Milum, the group’s latest addition after not starting the beginning of 2022, has made up for lost time with the group. He effectively beat out Parker Moorer for the spot, and Moorer transferred to East Carolina University in the off-season. Now with Milum intact, and if all goes to plan, the exact same group of offensive linemen that WVU fans will see today could stay together until 2023. Coming out of the group’s second-straight spring practice period, the emphasis is on communication. These are five to seven guys who have seen each other through thick and thin, mistakes and triumphs. At times, they’ve been the difference between a sack and a touchdown. At times, they’ve allowed the former.
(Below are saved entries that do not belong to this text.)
Simulation summary

Calculations on monoclinic C₁₃H₉N₃O₅ [P2₁] with r2SCAN+rVV10 yield a mean Bader charge (C) of 0.18 e, a mean Bader charge (H) of 0.16 e, a mean Bader charge (O) of -0.64 e and a mean Bader charge (N) of -0.20 e.
With r2SCAN+rVV10, we obtain for orthorhombic C₄H₄N₂O₂ [Pbca] an electrons per atom (filled shells, N 2p) of 3.5 and a band centre from the valence band top (filled shells, N 2p) of -2.90 eV.
Calculations on rhombohedral VBSe₃ [R3̄] with r2SCAN+rVV10 yield a volume of 18.7 Å³/atom.
Calculations on Sc2Cr4Ga3C3 [C2/c] with r2SCAN meta-GGA yield an electrons per atom (filled shells, Sc 3d) of 1.8, a band centre from the Fermi level (filled shells, Sc 3d) of -2.61 eV, an electrons per atom (filled shells, Cr 3d) of 5.0, a band centre from the Fermi level (filled shells, Cr 3d) of -2.44 eV, an electrons per atom (filled shells, Ga 4s) of 1.0 and a band centre from the Fermi level (filled shells, Ga 4s) of -7.10 eV.
Calculations on rhombohedral Zr₂Co₃Zn [R3̄m] with r2SCAN meta-GGA yield a calculated band gap of 0.00 eV.
With r2SCAN+U, we obtain for orthorhombic Ba₂MnNbO₆ [Pnma] a distance to the next valence band of its spin of 0.59 eV.
Calculations on MgCo4B4 [P42/nmc] with r2SCAN meta-GGA yield a mean Bader basin volume (Mg) of 5.2 Å³, a mean Bader basin volume (Co) of 10.6 Å³ and a mean Bader basin volume (B) of 8.3 Å³.
With r2SCAN meta-GGA, we obtain for Mg3Au2Bi [P4/mmm] a wavelength (dip in reflectance) of 520 nm and a reflectance (dip in reflectance) of 78 %.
Calculated properties

InNi₂Zr₂ (space group #127) was studied in PET-OMat-S (machine-learned potential), where its formation energy from the elements equals -0.52 eV per atom.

The room enters 2022’s Spring Game poised to showcase improvement in skill, strength, and collective movement.

“All of last season, we were together, so really it’s just communication,” Frazier said of reuniting the group of veterans. “We’ll see a front or whatever and we’ll kind of know, we’ll be on the same page without even speaking sometimes. It’s just little things like that that’s the chemistry between us.”

In his third season commanding the offense, and working with a totally new scheme under Harrell, Frazier doesn’t see a large difference in his job. While routes, play calls, and roles have shifted around him, he’s taken comfort in the stability that being at the core of the offense provides.

“I’d say that everyone up front is confident in how they’re playing and they’re not really worried about anyone else,” Frazier said. “We’re worried about making ourselves better and trying to take that next step.

“That’s the biggest part, I would say, of playing offensive line,” he said of commanding the offense’s pace. “You set the tone by running the ball. You run the ball in, you win games.”

Emphasis on pass protection and outside zone work is crucial with two primarily-passing quarterbacks, one of whom is left-handed. Harrell’s offenses develop quickly, but so do the onslaught of Big 12 defenses. This same offensive line allowed Jarret Doege to be sacked 35 times in 2021, an average of 2.6 sacks per game. Frazier says that the room has since cleaned up the spacing issues and are finally hitting a stride, allowing them to move and function as a unit. A new offense, which prioritizes collective movement and fundamentals, also plays to the offensive line’s strengths. Harrell’s offenses have succeeded not because of brute strength, but because of speed and football acuity. Get the ball out of the quarterback’s hands and the other 10 players on the field will back him up. Although the names of plays and routes have shifted, Frazier has watched Harrell place emphasis on scoring, however possible.

“That got me fired up,” Frazier said of the newly-implemented Graham Harrell offense. “When I heard that, I was excited, because at the end of the day, that’s what you want to do: put points on the board. It makes me want to play harder.”

“His thing is that we’re going to put points on the board and have fun, so I think it’s just a fun approach to it and that’s just how football should be,” Frazier said.

Even Frazier’s fellow offensive players have taken note of the group’s improvement.

“They’re dawgs,” running back Tony Mathis said. “They’ve grown a lot and I’m following them.”

Frazier, Gmiter, Nester, Milum, and Hubbard will show up and show out later today for Mountaineer Nation to see. Whether it’s Nicco Marchiol, Garrett Greene, or Will Crowder under center, fans should prepare for a new and improved offensive game plan.